If $F$ is multiplicative, then show that $f$ is multiplicative (without the Mobius inversion formula)

Question

I have

$F(n) = \sum_{d\mid n} f(d)$ where $F$ is multiplicative. I need to prove that $f$ is multiplicative, without the Mobius inversion formula, which is introduced in a later chapter. The following is my work:

$\because F(1) = 1$, $$\sum_{d\mid 1}^{}f(d) = f(1) = 1$$ Let $p$ and $q$ be prime. $$F(p) = \sum_{d\mid p}^{} f(p) = f(1) + f(p) = 1 + f(p)$$ $$f(p) = F(p) - 1$$ Similarly, $$F(p^2) = \sum_{d\mid p^2}^{}f(d) = f(1) + f(p) + f(p^2) = 1 + F(p) - 1 + f(p^2) = F(p) + f(p^2)$$ $$f(p^2) = F(p^2) - F(p)$$ $$F(p^3) = \sum_{d\mid p^3}^{} f(d) = f(1) + f(p) + f(p^2) + f(p^3) = 1 + F(p) - 1 + F(p^2) - F(p) + f(p^3)$$ $$\therefore f(p^3) = F(p^3) - F(p^2)$$\newline We claim that $f(p^n) = F(p^n) - F(p^{n-1})$. We prove this by strong induction.
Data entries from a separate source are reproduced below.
First-principles data

H2 adsorbed on amorphous Si3N4 with 4.3 NH2 and 4.3 NH per nm², coverage 0.86 per nm², intact
functional: rev-vdW-DF2//r2SCAN+rVV10
remark: not checked against measurements; one small patch, and a learned potential made the glass; the surface is metastable, as it has a lower form
adsorption energy (negative if bound): -0.10 eV

monoclinic InGaZnO₄ [#10], Ta substituting for Ga, host with row-type Ga–Zn order, defect in charge state q = +2
functional: r2SCAN
remark: such values missed their lab check
initial-state O 1s binding-energy shift from the perfect crystal (one atom 1.8 Å from the defect's centre): 1.53 eV
initial-state O 1s binding-energy shift from the perfect crystal (one atom 1.9 Å from the defect's centre, the lower in value of 2 sorts there): 1.26 eV
initial-state O 1s binding-energy shift from the perfect crystal (mean over 2 atoms 1.9 Å from the defect's centre, the higher in value of 2 sorts there): 1.52 eV
initial-state O 1s binding-energy shift from the perfect crystal (one atom 2.1 Å from the defect's centre): 1.41 eV

fluorine-on-oxygen substitutional defect in amorphous indium-gallium-zinc oxide (In:Ga:Zn molar ratio of 2:3:1)
functional: r2SCAN
remark: a learned potential made the glass; not checked against measurements
standard deviation over sites of the reaction energy of filling the O vacancy (from ½F2, charge 0 when empty and +1 when filled, Fermi level at the conduction band minimum): 0.46 eV
standard deviation over sites of the reaction energy of filling the O vacancy (from ½F2, charge +2 when empty and +1 when filled, Fermi level at the conduction band minimum): 0.48 eV

amorphous In-Zn oxide (In:Zn = 1:1), O atom (bonded to 2 In and 2 Zn; 2.36 Å from the defect) at interstitial H (charge -1; as H on metal; nearest metals Zn at 1.6 Å, In at 2.1 Å, In at 2.3 Å, Zn at 2.6 Å and Zn at 3.1 Å)
functional: r2SCAN
remark: not checked against measurements; a learned potential made the glass; usually not the lowest form at this charge; includes a lasting rearrangement of the glass; without the cell's charged background, about 0.2 eV higher per unit of positive charge; with the core hole its sign may differ
initial-state O 1s binding-energy shift (relative to its element's mean in the defect-free film): 0.13 eV
initial-state O 1s binding-energy shift (relative to the same atom without the defect): -0.10 eV

Ga-doped tetragonal (P42/nmc) Hf₀.₅Zr₀.₅O₂ with Ga on 6.25% of cation sites and compensating vacancies on 1.56% of O sites, ε_xx = ε_yy = -1% referred to the polar phase's (111) plane, this phase's own lowest-energy orientation, one SQS realization, Hf₁₅Zr₁₅Ga₂O₆₃
functional: PBEsol
remark: not checked against measurements; the tetragonal cell is distorted, and is tetragonal only on average
mean optical permittivity: 5.28

fluorine-on-oxygen substitutional defect in In₂O₃ (amorphous), mean over 10 sites with 3 In around the defect's anion, Fermi level at the conduction band minimum, against ½F2 and ½O2
functional: HSE06
remark: a learned potential made the glass; not checked against measurements; some sites trap no further electrons
formation energy (charge +1): -1.58 eV

CH₂CH adsorbed on O-precovered Mo(110) with 8.0 O atoms per nm², in-plane cell area 1.12 nm²
functional: rev-vdW-DF2
remark: this method missed its lab check on clean surfaces; the layer rearranges into a higher form than its reference, and a lower one may exist; an adsorbed state may be short-lived
change in adsorption energy from the clean surface (positive if weaker): 0.84 eV

amorphous indium gallium zinc oxide with an atomic ratio of In:Ga:Zn = 2:1:2, Zn atom (bonded to 4 O; 3.79 Å from the defect) at an O vacancy holding one H (charge -1; as H on metal; the missing O was bonded to 1 In, 1 Ga and 1 Zn; nearest metals Ga at 1.9 Å, Zn at 1.9 Å, In at 2.2 Å, In at 3.5 Å and Ga at 3.5 Å)
functional: LAK on r2SCAN geometries
remark: such values missed their lab check; a learned potential made the glass; it may ionize in a larger cell; metals trap two of the electrons, and in HSE06 such forms are almost never as stable as charge +1; the sign means little, as η is near 1
quadrupole coupling C_Q of ⁶⁷Zn: 14.3 MHz

cubic BN [#216], under [100] uniaxial tensile stress
functional: r2SCAN
remark: past the first instability in r2SCAN
transverse strain (perpendicular to the load and to [010], at 42.5% tensile strain): 1.3 %
transverse strain (perpendicular to the load and to [010], at 45% tensile strain): 1.7 %
transverse strain (perpendicular to the load and to [010], at 47.5% tensile strain): 2.1 %
transverse strain (perpendicular to the load and to [010], at 50% tensile strain): 2.6 %
transverse strain (perpendicular to the load and to [010], at 52.5% tensile strain): 3.1 %

tetragonal (P42/nmc) ZrO2 with uncompensated vacancies on 1.56% of the O sites, clamped to the polar phase's (001) plane at +2% biaxial strain, in its own lowest orientation, Zr32O63 cell
functional: LDA
remark: not checked against measurements; the tetragonal cell is distorted, and is tetragonal only on average
shortest edge of the pseudocubic cell: 5.090 Å
middle edge of the pseudocubic cell: 5.117 Å
longest edge of the pseudocubic cell: 5.317 Å

gaseous GeEt4, name: tetraethylgermane
functional: ωB97M-V//ωB97X-D3(BJ)
remark: not checked against measurements
vertical ionization energy: 9.30 eV
adiabatic ionization energy: 8.33 eV

electron-impact ion-pair formation from gas-phase CF₃CO giving rearranged CF₃C⁺ and O⁻, parent molecule: trifluoroacetyl radical
functional: CCSD(T)//ωB97X-D3(BJ)
remark: not checked against measurements
thermochemical threshold energy at 0 K: 15.11 eV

Let the statement $f(p^k) = F(p^k) - F(p^{k-1})$ be true for $1\leq k \leq n.$Then $$F(p^{n+1}) = f(1) + f(p^{2}) + \dots + f(p^{n+1})$$ $$\therefore F(p^{n+1}) = {1} + {F(p)} - {1} + {F(p^2)} - {F(p)} + \dots + {F(p^{n-1})} - {F(p^{n-2})} + F(p^{n}) - {F(p^{n-1})} + f(p^{n+1})$$ $$f(p^{n+1}) = F(p^{n+1})-F(p^n)$$Thus our claim is true, by induction. $$f(p^r)f(q^s) = [F(p^r) - F(p^{r-1})][F(q^s) - F(q^{s-1})] = F(p^r q^s) - F(p^r q^{s-1}) - F(p^{r-1} q^{s}) + F(p^{r-1} q^{s-1}) $$ $\because F$ is multiplicative. $$f(p^r)f(q^s) = \Bigg[\sum_{d\mid p^r q^s}^{} f(d) - \sum_{d\mid p^r q^{s-1}}^{} f(d)\Bigg] - \Bigg[\sum_{d\mid p^{r-1} q^s}^{} f(d) - \sum_{d\mid p^{r-1} q^{s-1}}^{} f(d)\Bigg]$$ $$f(p^r)f(q^s) = \Bigg[f(q^{s}) + f(pq^{s}) + \dots + f(p^{r-1}q^{s}) + f(p^{r}q^{s})\Bigg] - \Bigg[f(q^{s}) + f(pq^{s}) + \dots + f(p^{r-1}q^{s}) \Bigg] = f(p^r q^s)$$

How do I get from here to $f$ is multiplicative? Thank you.

EDIT:

Okay, from the first comment I get:

$$\sum_{d\mid mn} f(d) = \sum_{u\mid m} \sum_{v\mid n} f(uv)$$

Where m an n are coprime. And $u$ and $v$ are coprime too. And there is a bijection between $d$ and $uv$.

Also:

$$\sum_{d\mid mn} f(d) = F(m)F(n) = \sum_{u\mid m} f(u) \sum_{v\mid n} f(v) = \sum_{u\mid m} \sum_{v\mid n} f(u)f(v) $$

$$\therefore f(uv) = f(u)f(v)$$ and thus $f$ is multiplicative.

Answer 1

This can be done by induction.

Assume $f$ is not multiplicative. Let $f(m)f(n) \ne f(mn)$ where $m$ and $n$ are relatively prime and $mn$ is chosen to be minimal.

Now

$$ F(m)F(n) = \sum_{d|m} f(d) \sum_{e|n} f(e) = \sum_{d|m, e|n} f(d)f(e), $$ and $$ F(mn) = \sum_{l|mn} f(l) = \sum_{d|m, e|n} f(de). $$

By the choice of $m$ and $n$, all the terms in the sums on the right are identical except the term $f(m)f(n)$ in the first equation and the term $f(mn)$ in the second, which are assumed to differ. It follows that $F(mn) \ne F(m)F(n)$, a contradiction.